Patty is desperate for love and affection.  When the POWs visit her father's store, Patty helps one with his purchases.  He is very sweet to Patty and so she prays to God, "Oh, God, would it be at all possible for Frederick Anton Reiker to become my friend?... but if this is something you can't arrange then could you please keep him safe...?"  It is no wonder that a few days later, when Anton escapes from the prison camp and Patty sees him fleeing that she protects him and houses him in a room over the garage that is not used.

Anton and Patty form a very close relationship in the few days he is in the garage and they love each other.  They share dreams with each other, communicate, and protect each other.  Anton sees how Patty's family treats her and witnesses the abuse from her father first hand.  He leaves the security of his hiding place to save Patty, but she begs him to not interfere for his own safety.  "Using my arm as a shield, I looked up.  I saw the hate that gnarled and snarled [father's] face like a dog gone rabid... I gave myself to the sidewalk.  Between blows I knew I could withstand anything he could give out, but once they came, I knew I couldn't."  "Anton was dazed with horror and ran back to the garage." 

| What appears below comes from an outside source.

Calculated properties

cubic PdSe<sub>2</sub> (under biaxial strain of +1.6% in the (111) plane) was studied in PET-MAD-S 1.6 (machine-learned potential), where its cell volume per atom equals 20.8 A^3/atom. As measured, unstrained PdSe2 (Pbca) has a volume of 21.20 Å³/atom (diffraction). 2H-NbLiS<sub>2</sub> (under 4 GPa pressure) was studied in GW (G0W0@PBE), where its calculated smallest direct gap equals 1.980 eV. A free-standing 2D crystal of WSe<sub>2</sub> was studied in MACE-MPA-0 (machine-learned potential) (remark: without LO-TO splitting), where its ω<sub>max</sub>(Γ) equals 296 cm^-1. Rb4HgNi3F12 in R-3m was studied in PBE+U, where its a-axis length equals 6.145 Å and its cell length c equals 30.66 Å. Within PET-OMat-S (machine-learned potential), Pt<sub>3</sub>Pd<sub>3</sub>FeMn in Amm2 is found to have a bulk modulus B<sub>0</sub> of 173 GPa. CSi<sub>9</sub> in I-4m2 was studied in SevenNet-l3i5 (machine-learned potential) (remark: without LO-TO splitting), where its ω<sub>max</sub>(Γ) equals 625 cm^-1. ZnCdSrAs<sub>2</sub> in P3m1 (+3% equibiaxial strain in (0001), other strain components zero) was studied in SevenNet-l3i5 (machine-learned potential), where its wavenumber of the lowest-lying optical phonon at the Brillouin zone centre (negative if imaginary) equals 56.30 cm^-1. cubic ZrO<sub>2</sub> was studied in DFT (LDA) (remark: without LO-TO splitting), where its ω<sub>max</sub>(Γ) equals 580 cm^-1. In the lab, ZrO2 (monoclinic, P21/c) shows a highest zone-centre phonon of 753 cm⁻¹ (powder, Raman spectroscopy).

Eventually, Anton realizes that he is putting Patty in danger by letting her hide him and he leaves.  He is wearing one of Patty's father's shirts so when he is finally captured and killed, the FBI puts the story together and finds Patty.  Patty has to deal with her parents, the community, the legal system, and the loss of Anton.  When she goes to reformatory school, the only person who visits her is Ruth.  She realizes that she was lucky to have Anton's and Ruth's friendship and love.  Patty also realizes that Ruth was "her life raft," but she had to save herself.  She finally knows that her parents do not love and never will.  She will have to rely on herself.

I think that this book came to mind as I read Lily's Crossing because they are both set during the same time period, but they both really have nothing to do with WWII.  Both books are about the importance of kindness, love, friendship, and family.  Lily and Patty are both in desperate need of love.  Lily finds love and friendship in Albert who is also in need of a friend.  Patty finds love and friendship in Anton, a very good person, who needs Patty to survive just as much as she needs him. 

I fell in love with this book again.  The friendships are so necessary in such an ugly time in our history.  Even though I love this book, this is not a book I will put in my class library.  The language is strong and I'm okay with my students reading strong language, but understanding the hatred behind the language is something the children might not understand.  The ages for the book are listed as 10 and up, but I think this is a book meant for middle school and older.  The description of the abuse that Patty suffers, both physically and emotionally, is very intense.  This book would be emotionally difficult for a 3rd grader to read and understand.  On the other hand, Lily's Crossing has a similar theme, and is at a level that the 3rd graders can understand.

Check this book out from the library.